Updated: February 19, 2024 By: Guest Contributor Post a comment

Introduction

When working with data in Python, Pandas is a crucial library that offers various functions for data manipulation and analysis. At times, you might need to remove unnecessary or redundant columns from your DataFrame. This tutorial guides you through different methods to drop a column from a DataFrame in Pandas, from the basic to the advanced, along with code examples and expected outputs.

Before diving into the examples, ensure you have Pandas installed in your environment. You can install Pandas using pip: pip install pandas.

Basic Usage of drop()

At its simplest, the drop() method can be used to remove a column from a DataFrame. Here is an example:

import pandas as pd

# Creating a sample DataFrame
data = {'Name': ['John', 'Anna', 'Peter', 'Linda'],
        'Age': [28, 34, 29, 32],
        'City': ['New York', 'Paris', 'Berlin', 'London']}
df = pd.DataFrame(data)

# Dropping the 'City' column
new_df = df.drop('City', axis=1)

print(new_df)

This should give you the following output, showing the DataFrame without the ‘City’ column:

    Name  Age
0   John   28
1   Anna   34
2  Peter   29
3  Linda   32

Using inplace=True

If you want to modify the original DataFrame without creating a new one, you can set inplace=True in the drop() method:

df.drop('City', axis=1, inplace=True)
print(df)

Now, df itself will be updated, and no new DataFrame is created.

Dropping Multiple Columns

Sometimes, you may need to remove more than one column at a time. You can pass a list of column names to the drop() method:

df.drop(['Age', 'City'], axis=1, inplace=True)
print(df)

This results in the DataFrame only containing the ‘Name’ column.

Advanced Usage

Conditionally Dropping Columns

In some scenarios, you might want to drop columns based on a condition, such as columns having more than a certain number of missing values. This can be achieved with a combination of methods:

# Assuming 'df' has missing values
missing_threshold = 2 # Threshold of missing values to drop a column
columns_to_drop = df.columns[df.isnull().sum() > missing_threshold]
df.drop(columns_to_drop, axis=1, inplace=True)
print(df)

This code checks for columns that have more than 2 missing values and drops them.

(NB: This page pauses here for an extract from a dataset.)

At the r2SCAN meta-GGA level, a Ga atom (bonded to 4 O; 3.99 Å from the defect) at interstitial H (charge -1; as a hydroxyl; nearest metals Zn at 2.4 Å, Ga at 2.5 Å, Ga at 2.5 Å, In at 2.7 Å and Zn at 3.2 Å) in amorphous InGaZnO4 (remark: such values missed their lab check; a learned potential made the glass; metals trap two of the electrons, and in HSE06 such forms are almost never as stable as charge +1; includes a lasting rearrangement of the glass) shows a ⁷¹Ga quadrupole coupling C_Q (eQV_zz/h) of 13.3 MHz and an asymmetry ηQ of the quadrupole coupling tensor of 0.77. According to ωB97M-V//r2SCAN+rVV10, Al(NMe2)3 adsorbed on amorphous SiO2 with 4.1 OH per nm² (coverage 0.69 per nm², intact) (remark: the same calculation in r2SCAN+rVV10 missed its lab check; one small patch, and a learned potential made the glass; counts from the monomer, though the vapour can be largely dimers; the surface is metastable, as it has a lower form; at best metastable, as a reacted form is lower in r2SCAN+rVV10) has an electronic adsorption energy ΔE_ads, exothermic negative of -1.59 eV. At the optB86b-vdW on r2SCAN geometries level, vacancy-assisted Ag migration in TaSi2 [P6_222] (substitutional on the Ta site, paired with V_Ta) (remark: the same calculation in r2SCAN missed its lab check; an upper bound; a lower path may be missing) shows an activation energy for diffusion with a frozen-in vacancy concentration of 5.17 eV. According to HSE06 hybrid DFT, a near-interface N dangling bond back-bonded to three Ga for Si3N4 on polar GaN faces (0.8 Å into the GaN from interface 2, the N face, (000-1), of GaN against Si3N4, total charge +1, reaction: N-H + H on an anion → bare N + H2) (remark: one path at one site in one model; a doubtful saddle; no saddle lies above both ends; a lower spin state wasn't relaxed; not checked against measurements) has a ΔE‡ (forward) of 5.76 eV. According to r2SCAN+rVV10, the anatase polymorph of TiO2 with 1 Sr and 2 Ta incorporated substitutionally at Ti sites for every 8 formula units (space group P1, fully optimized lattice, most stable atomic arrangement found) (remark: not checked against measurements) has an O character of the VBM of 0.94, a Ti character of the VBM of 0.05 and a Ti weight at the conduction band minimum (CBM) of 0.93. At the r2SCAN+rVV10 level, tetragonal (P42/nmc) ZrO2 doped with 12.5 at.% Ti (cation basis) (lattice-matched to the polar phase's (001) plane under 0% biaxial strain, own minimum-energy orientation, cation disorder from a single Zr28Ti4O64 SQS) (remark: the tetragonal cell is distorted, and is tetragonal only on average) shows a V per cation of 33.47 Å³ and a (σxx + σyy)/2 with z along the plane normal, tensile positive of -1.1 GPa. According to DD-PBE0 on HSE06 geometries, a complex of a vacant Ga site and As on the N site in GaN (charge -2, spin 1/2, about Cs symmetry, nucleus: Ga with 3 N at 1.95 to 1.97 Å and 1 As at 2.36 Å, 2.36 Å from the atom with the most spin, mean of 2 alike) (remark: the isotropic part lacks core polarization) has a gallium-69 contact hyperfine constant of 85.8 MHz and an axial hyperfine coupling constant b of ⁶⁹Ga (with A∥ = a + 2b) of 11.9 MHz. At the r2SCAN+rVV10//rev-vdW-DF2 level, the surface reaction NH3_ads → NH2_ads + H_ads on Ru(0001) with 5.9 × 10¹⁴ cm⁻² of preadsorbed NH (periodic surface cell of 1.02 square nanometres) (remark: the same calculation in rev-vdW-DF2 missed its lab check on clean surfaces' barriers; any barrier to entering the layer is left out) shows a saddle-point energy with respect to the gaseous reactant of 0.17 eV. At the r2SCAN+rVV10 level, tetrakis(dimethylamido)zirconium adsorbed on bare (0001) face of cobalt (0.84 nm² periodic slab model) (remark: crowded by its periodic images) shows a change in the cell's dipole moment on adsorption (positive if its positive end points outward) of 0.77 e Å, a ΔΦ of -1.65 eV, a zero-point energy correction to the adsorption energy of 0.07 eV and an entropy of adsorption in the harmonic approximation at 250 °C and 1 bar of -289 J/(mol K). At the scalar-relativistic r2SCAN level, the Mn + Ni system (two neutral atoms in free space) (lowest-energy electronic solution found, vs. two non-interacting atoms) (remark: not checked against measurements) shows a potential energy of interaction with the atoms 0.6 Å apart of 582.0 eV, a potential energy of interaction with the atoms 0.7 Å apart of 320.0 eV, a potential energy of interaction with the atoms 0.8 Å apart of 185.6 eV, a potential energy of interaction with the atoms 0.9 Å apart of 109.8 eV, a potential energy of interaction with the atoms 1 Å apart of 64.96 eV and a potential energy of interaction with the atoms 1.1 Å apart of 38.66 eV. According to HSE06 on r2SCAN+rVV10 geometries, scandium-doped GaN, hexagonal BN-like polymorph with planarity enforced, 33.3% cation-site doping (in-plane lattice fixed to that of wurtzite (0001) at +3% biaxial strain, one Ga32Sc16N48 special quasirandom structure) (remark: not checked against measurements) has an energy of the highest occupied state measured from the wurtzite film's, with the anions as the common reference of 0.58 eV and a bottom of the conduction band relative to that in the wurtzite film after aligning at the anion sites of 0.30 eV. At the a collision-limit estimate on r2SCAN-D4//PBE0-D3(BJ) level, the gas-phase reaction Fe(dmae)3 → Fe(dmae)2 + dmae (dmae: 2-dimethylaminoethoxo) (remark: not checked against measurements; a ground state's spin is unsure) shows a log10(k∞,max/s⁻¹) at 200 °C of -8.2, a log10(k∞,max/s⁻¹) at 300 °C of -3.1 and a log10(k∞,max/s⁻¹) at 400 °C of 0.5. According to harmonic transition-state theory on RPBE//rev-vdW-DF2, SiH2CH3* dissociation to SiHCH3* + H* at the (111) surface of nickel has a log10 k_fwd (s⁻¹) at 200 °C of 13.0, a log10 k_fwd (s⁻¹) at 300 °C of 13.1, a log10 k_fwd (s⁻¹) at 400 °C of 13.1 and a log10(k_rev/s⁻¹) at 300 °C, per site at unit coverages of 10.5. According to RPBE on rescaled r2SCAN geometries, a free-standing 1.1 nm thick (100) film of Mo [Im-3m] (7 atomic layers, 300 K, current along [011]) (remark: not checked against measurements; functionals differ widely on its moments) has a ballistic conductance per width G/W at -0.2 eV relative to the Fermi level of 10.9 G₀/nm, a ballistic conductance per width G/W at -0.1 eV relative to the Fermi level of 13.5 G₀/nm, a ballistic conductance per width G/W at +0.1 eV relative to the Fermi level of 14.5 G₀/nm and a ballistic conductance per width G/W at +0.2 eV relative to the Fermi level of 14.4 G₀/nm. According to ωB97M-V//ωB97X-D3(BJ), the gas-phase dissociation ZnH(OMe)⁺ → ZnH⁺ + OCH3 (remark: not checked against measurements) has a reaction energy for dissociation at 0 K of 2.16 eV. At the DD-r2SCAN level, Al on Hf's site next to N on O's site in HfO2 [Pca21] (in its lowest form at each charge) (remark: not checked against measurements) shows a ΔV_rel (q = -1, EF = EV) of -0.9 Å³ and a relaxation volume at charge -1, Fermi level at the bottom of the conduction band of -2.7 Å³.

Using select_dtypes() to Drop Columns of Specific Data Types

If you want to drop columns based on their data type, for example, to remove all columns of object type, you can use the select_dtypes() method along with drop():

df.drop(df.select_dtypes(['object']).columns, axis=1, inplace=True)
print(df)

This will remove all columns in the DataFrame that are of object type.

Conclusion

Throughout this tutorial, you’ve learned several methods to drop a column or multiple columns from a DataFrame using Pandas. Whether you’re performing basic data cleaning or more advanced data preprocessing, these techniques are essential for efficient data manipulation. With practice, you’ll find dropping columns to be a straightforward task in your data processing workflows.